Meaning of "$f$ has a power series expansion around $p$"

Question

In Complex Analysis by Donald Marshall (page 29), there is an exercise problem that starts with "Suppose $f$ has a power series expansion at $0$ which converges in all of $\mathbb{C}$. " According to my professor, this means by definition there exists a power series $\sum a_nz^n$ which converges for every $z \in \mathbb{C}$ and is equal to $f$. I initially interpreted this sentence as follows: there exists $r>0$ and a power series $\sum a_nz^n$ such that $\sum a_nz^n$ converges for every $z\in\mathbb{C}$, and that $$f(z) = \sum a_nz^n$$ on $B(0,r)$. In other words, I thought the sentence meant $f$ is analytic at $0$ and its power series expansion around $0$ converges on $\mathbb{C}$. Then, I thought the fact that this series indeed converges to $f$ follows from the identity theorem. More generally, when one says "a function $f$ has a power series expansion around a point $p$, does this mean by definition that $f$ is equal to a power series $\sum a_n(z-p)^n$ on the disk $B(p,R)$ where $R=\frac{1}{\limsup_{n\to\infty} |a_n|^{1/n}}$, or does it mean $f$ is analytic at $p$? I think these are two different things which by means of the identity theorem become the same.

Answer 1

A necessary condition for $f : D \to\mathbb C$ having a power series expansion at $z_0$ is that the domain $D$ of $f$ contains an open neighborhood of $z_0$. I guess than the author only considers functions having an open domain (in which case the above condition is automatically satisfied), but that it not an essential point.

In the definition

$f$ has a power series expansion at $z_0$ if there exists $r > 0$ and a power series $\sum a_n(z-z_0)^n$ which converges in $B(z_0,r)$ and satisfies $f(z) = \sum a_n(z-z_0)^n$ for all $z \in B(z_0,r)$

one should add the requirement $B(z_0,r) \subset D$. Okay, this is implicit in "$f(z) = \sum a_n(z-z_0)^n$ for all $z \in B(z_0,r)$", but nevertheless one should explicitly mention it.

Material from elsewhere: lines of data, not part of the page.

Predictions of a model fitted to DFT for possibly hypothetical materials (not calculations):

MgRuTaO6 (space group P42nm) was studied in ML-HSE, where its predicted band gap equals 2.15 eV. Sb32O47Te (space group P42/mmc, tetragonal) was studied in ML-HSE, where its predicted band gap equals 2.37 eV. Rb2NaGaI4 (space group P2/m, monoclinic) was studied in ML-HSE, where its predicted band gap equals 3.71 eV. Within ML-HSE, Ag6Au2Te3S (space group C2, monoclinic) is found to have a predicted band gap of 0.61 eV. Within ML-HSE, MgCdSb4 (space group C2, monoclinic) is found to have a predicted band gap of 0.99 eV. Ag3NbO4 (space group P-1, triclinic) was studied in ML-HSE, where its predicted band gap equals 2.12 eV. Within ML-HSE, Cs9Cr31Te30 (space group P1) is found to have a predicted band gap of 0.23 eV. Sc3CS3 (space group P21/m, monoclinic) was studied in ML-HSE, where its predicted band gap equals 0.00 eV. Within ML-HSE, Fr3TiBiBr9 (space group Pmm2, orthorhombic) is found to have a predicted band gap of 2.46 eV. NaSrCeNbO6 (space group F-43m, cubic) was studied in ML-HSE, where its predicted band gap equals 3.81 eV. Within ML-HSE, Ca3TcN4 (space group Pmn21, orthorhombic) is found to have a predicted band gap of 1.08 eV. Ti2MnNb4VSe16 (space group P1, triclinic) was studied in ML-HSE, where its predicted band gap equals 0.00 eV. Within ML-HSE, BaIn2Te4 (space group Cm, monoclinic) is found to have a predicted band gap of 1.53 eV. CdZnTeSe (space group I212121, orthorhombic) was studied in ML-HSE, where its predicted band gap equals 1.66 eV. Sc2CBr2 (space group P-3m1, trigonal) was studied in ML-HSE, where its predicted band gap equals 1.31 eV. CeAgO(NbO4) (space group C2/c, monoclinic) was studied in ML-HSE, where its predicted band gap equals 3.08 eV. Within ML-HSE, Cs3Rb3Sn2F14 (space group P21/c, monoclinic) is found to have a predicted band gap of 7.32 eV. Within ML-HSE, K3AgS2 (space group R-3c) is found to have a predicted band gap of 3.33 eV. Rb4CuIn5S10 (space group P-1, triclinic) was studied in ML-HSE, where its predicted band gap equals 2.56 eV. C10H7NS (space group P-1) was studied in ML-HSE, where its predicted band gap equals 3.28 eV. Ca2TeO5 (space group R3) was studied in ML-GW (G0W0 from r2SCAN), where its predicted band gap equals 5.43 eV. Y2Hf2O5S2 (space group I4/mmm, tetragonal) was studied in ML-HSE, where its predicted band gap equals 3.53 eV. Sb2TeF8 (space group C2/m) was studied in ML-HSE, where its predicted band gap equals 3.38 eV. K2Sr2OSe2 (space group C2/m, monoclinic) was studied in ML-HSE, where its predicted band gap equals 3.32 eV.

Predictions of a model fitted to DFT for materials that may not exist (not first-principles results)

formula	symmetry	theory	lattice vibrational free energy at 100 K [meV atom⁻¹]
ScCaMnO6	P42nm	ML-r²SCAN+U	67.4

Sn(100) bonded to Li3PO4(010) | ML-r²SCAN+rVV10 with HSE06 band edges | n-type SBH 4.6 eV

Q: What does ML-r²SCAN give for triclinic Al₄As₅GaSi (space group P-1)?
A: The me* is 0.40 m₀.

Q: What does ML-r²SCAN give for tetragonal Ba₂F₈HoK (space group I-4m2)?
A: The me* is 0.57 m₀.

Q: What does ML-r2SCAN+U+rVV10 give for trigonal Cl₆InRbV (space group P-31c)?
A: The me* is 1.12 m₀.

Task: estimate the ML-r2SCAN+rVV10 result for hexaiodobenzene (C₆I₆).
Answer: me* 1.07 m₀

Within ML-r2SCAN, the (231) facet of tetragonal ScY$_{4}$GaS$_{4}$ [I4/m] is found to have a work function of 2.81 eV.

{"compound": "triclinic Mg2In12Ga3Sn2Pd", "space_group": "P1, no. 1", "method": "ML-r2SCAN", "shear modulus μ [GPa]": 11}
{"compound": "monoclinic CrY2N2", "space_group": "C2, no. 5", "system": "(010)-oriented surface", "method": "ML-r2SCAN", "surface formation energy [J/m²]": 1.5}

This definition does not require that $r$ is the radius of covergence of $\sum a_n(z-z_0)^n$ and in fact we cannot expect this. Even for functions which have a a power series expansion at all points of its domain $D$ (in which case $D$ must definitely be open) this is false in general. An example is a branch $\ln : D \to \mathbb C$ of the complex logarithm defined on the sliced plane $D = \mathbb C \setminus L$, where $L = \{ x \in \mathbb R \mid x \ge 0\}$. One can show

1. There is no contiuous extension of $\ln$ to a bigger open $D' \supset D$, thus $\ln$ is not the restricton of some continuuous $f : D' \to \mathbb C$ living on an open $D'$ (if that were the case, one could argue that the domain of $\ln$ was "artificially" made smaller).

2. $\ln$ has a power series expansion at all $z_0 \in D$, and the power series $\sum a_n(z-z_0)^n$ has radius of convergence $\lvert z_0 \rvert$.

Take for example $z_0 = 1 + i$. Then the power series at $z_0$ has radius of convergence $\sqrt 2$, but $B(z_0,\sqrt 2) \cap L \ne \emptyset$. This shows that $f(z) = \sum a_n(z-z_0)^n$ cannot be true for all $z \in B(z_0,\sqrt 2)$.

Therefore I would say that

Suppose $f$ has a power series expansion at $0$ which converges in all of $\mathbb{C}$

is a bit imprecise. However, it is clear that the intended meaning is that the power series has radius of convergence $\infty$ and converges to $f(z)$ for all $z \in B(0,\infty) = \mathbb C$.

Conclusion.

Given $r > 0$, one should understand the phrase

$f$ has a power series expansion $\sum a_n(z-z_0)^n$ at $z_0$ which converges in all of $B_r(z_0)$

in the sense that

1. $B_r(z_0) \subset D$.

2. $r$ is less or equal to the radius of convergence of the power series $\sum a_n(z-z_0)^n$.

3. $f(z) = \sum a_n(z-z_0)^n$ for all $z \in B(z_0,r)$.